● What this task involves:
Using the text on end spaces below, please answer these questions, numbering your answers the same way.
1. To whom is the idea of the proof of Theorem 1.2 attributed?
2. Whose classical result describes the end space when the surface is planar and has countable end space?
3. What is the end space of the "flute of flutes" surface?

Start of Provided passage

The first result of Mann–Rafi’s note that I want to report on is the following: recall the partial order on ends. One way of phrasing it is saying that $$\xi \preceq \zeta$$ if there is a homeomorphism of $$\Sigma$$ sending $$\xi$$ arbitrarily close to $$\zeta$$. One way for this to be the case is if there is a homeomorphism actually taking $$\xi$$ to $$\zeta$$. Actually this is the only way.

Theorem 1.2 (Mann–Rafi, building on Tsankov). If $$\xi \preceq \zeta$$ and $$\zeta \preceq \xi$$, then there is a homeomorphism of $$\Sigma$$ sending $$\xi$$ to $$\zeta$$.

The idea of the proof, which they attribute to Todor Tsankov, is that if $$\xi$$ and $$\zeta$$ have the same orbit closure under the action of $$\operatorname{Map}(\Sigma)$$ on $$\operatorname{Ends}(\Sigma)$$ (indeed, this is what it means to have $$\xi \preceq \zeta$$ and $$\zeta \preceq \xi$$), and their orbits are infinite and hence dense in their closure, then actually their orbits are comeager (their complement is a countable union of nowhere dense sets) and hence identical.

# More on end spaces

A natural question to ask in view of the characterization of self-similarity above, is to what extent the no nondisplaceable finite-type subsurfaces condition is necessary. For example, supposing $$\Sigma$$ has a unique maximal end, is it true that $$\operatorname{Ends}(\Sigma)$$ is self-similar? The answer, given in Mann–Rafi’s note, is no. To construct such a surface, we need to be able to construct a countable collection of ends that are pairwise noncomparable.

## Countable end spaces

First, we have to note that this is impossible in the case that $$\Sigma$$ is planar (genus zero) and has countable end space: the reason is that in this case, a classical result of Mazurkiewicz and Sierpinski says that $$\operatorname{Ends}(\Sigma)$$ is homeomorphic to the countable ordinal $$\omega^\alpha\cdot m + 1$$, in the order topology, where $$\alpha$$ is a countable ordinal (allowing $$0$$), $$m \ge 1$$ is an integer, and $$\omega$$ denotes the first countable limit ordinal.

I find it difficult to think of ordinals directly in this way; I’m always having to translate this description into the language of surfaces. If $$\alpha = 0$$, then $$\omega^\alpha \cdot m + 1 = m + 1$$ is a set of $$m$$ points with the discrete topology; so suppose $$\alpha \ge 1$$. As a first case, suppose $$m = \alpha = 1$$. This is the “flute” surface, with one maximal end (off to the right) accumulated by isolated planar ends.

To increase $$\alpha$$, take a countable collection of copies of the previous surface, and “flute” them together! So the “flute of flutes” surface with end space $$\omega^2 + 1$$ has a countable sequence of ends accumulated by isolated planar ends, all accumulating to one maximal end.

End of Provided passage
Start of Information shown

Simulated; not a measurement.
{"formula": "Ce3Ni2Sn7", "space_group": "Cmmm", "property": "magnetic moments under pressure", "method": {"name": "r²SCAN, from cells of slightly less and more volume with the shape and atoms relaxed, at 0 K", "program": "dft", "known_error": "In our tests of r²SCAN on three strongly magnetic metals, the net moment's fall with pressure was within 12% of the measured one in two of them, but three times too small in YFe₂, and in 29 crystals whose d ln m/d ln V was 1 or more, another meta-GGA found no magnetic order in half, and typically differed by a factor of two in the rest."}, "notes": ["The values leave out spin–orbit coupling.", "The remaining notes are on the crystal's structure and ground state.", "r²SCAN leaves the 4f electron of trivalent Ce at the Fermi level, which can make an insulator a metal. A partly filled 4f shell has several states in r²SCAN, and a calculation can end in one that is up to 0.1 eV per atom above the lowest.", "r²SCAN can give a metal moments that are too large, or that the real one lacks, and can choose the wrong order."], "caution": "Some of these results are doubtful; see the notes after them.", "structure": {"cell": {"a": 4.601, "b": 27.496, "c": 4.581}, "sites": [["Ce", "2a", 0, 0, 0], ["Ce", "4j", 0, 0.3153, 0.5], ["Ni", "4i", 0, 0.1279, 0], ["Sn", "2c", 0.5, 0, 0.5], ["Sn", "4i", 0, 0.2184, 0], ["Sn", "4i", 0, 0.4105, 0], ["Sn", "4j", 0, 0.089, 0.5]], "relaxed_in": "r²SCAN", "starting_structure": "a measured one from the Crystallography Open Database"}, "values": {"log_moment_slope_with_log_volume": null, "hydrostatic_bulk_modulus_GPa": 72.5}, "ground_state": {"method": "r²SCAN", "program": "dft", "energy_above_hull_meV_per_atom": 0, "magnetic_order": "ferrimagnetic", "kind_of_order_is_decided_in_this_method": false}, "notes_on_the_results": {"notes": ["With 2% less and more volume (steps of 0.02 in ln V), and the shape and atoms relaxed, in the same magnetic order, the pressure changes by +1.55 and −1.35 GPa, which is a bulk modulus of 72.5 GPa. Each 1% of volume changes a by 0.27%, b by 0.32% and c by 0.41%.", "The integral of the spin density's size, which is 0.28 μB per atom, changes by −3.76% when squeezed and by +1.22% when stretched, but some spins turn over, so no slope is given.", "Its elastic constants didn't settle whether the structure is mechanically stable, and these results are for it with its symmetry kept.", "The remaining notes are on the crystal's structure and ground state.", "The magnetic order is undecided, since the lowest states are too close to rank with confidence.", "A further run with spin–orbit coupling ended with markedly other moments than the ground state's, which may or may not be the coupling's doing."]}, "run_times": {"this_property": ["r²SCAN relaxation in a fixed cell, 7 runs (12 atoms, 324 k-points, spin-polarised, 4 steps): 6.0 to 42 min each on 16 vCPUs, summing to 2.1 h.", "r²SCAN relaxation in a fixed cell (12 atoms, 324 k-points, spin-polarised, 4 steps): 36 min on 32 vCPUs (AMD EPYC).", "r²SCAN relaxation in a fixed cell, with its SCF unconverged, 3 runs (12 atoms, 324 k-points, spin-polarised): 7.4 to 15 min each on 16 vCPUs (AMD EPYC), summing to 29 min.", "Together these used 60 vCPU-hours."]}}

End of Information shown

● Reply to the exercise:
1. Todor Tsankov.
2. Mazurkiewicz and Sierpinski.
3. $$\omega^2 + 1$$.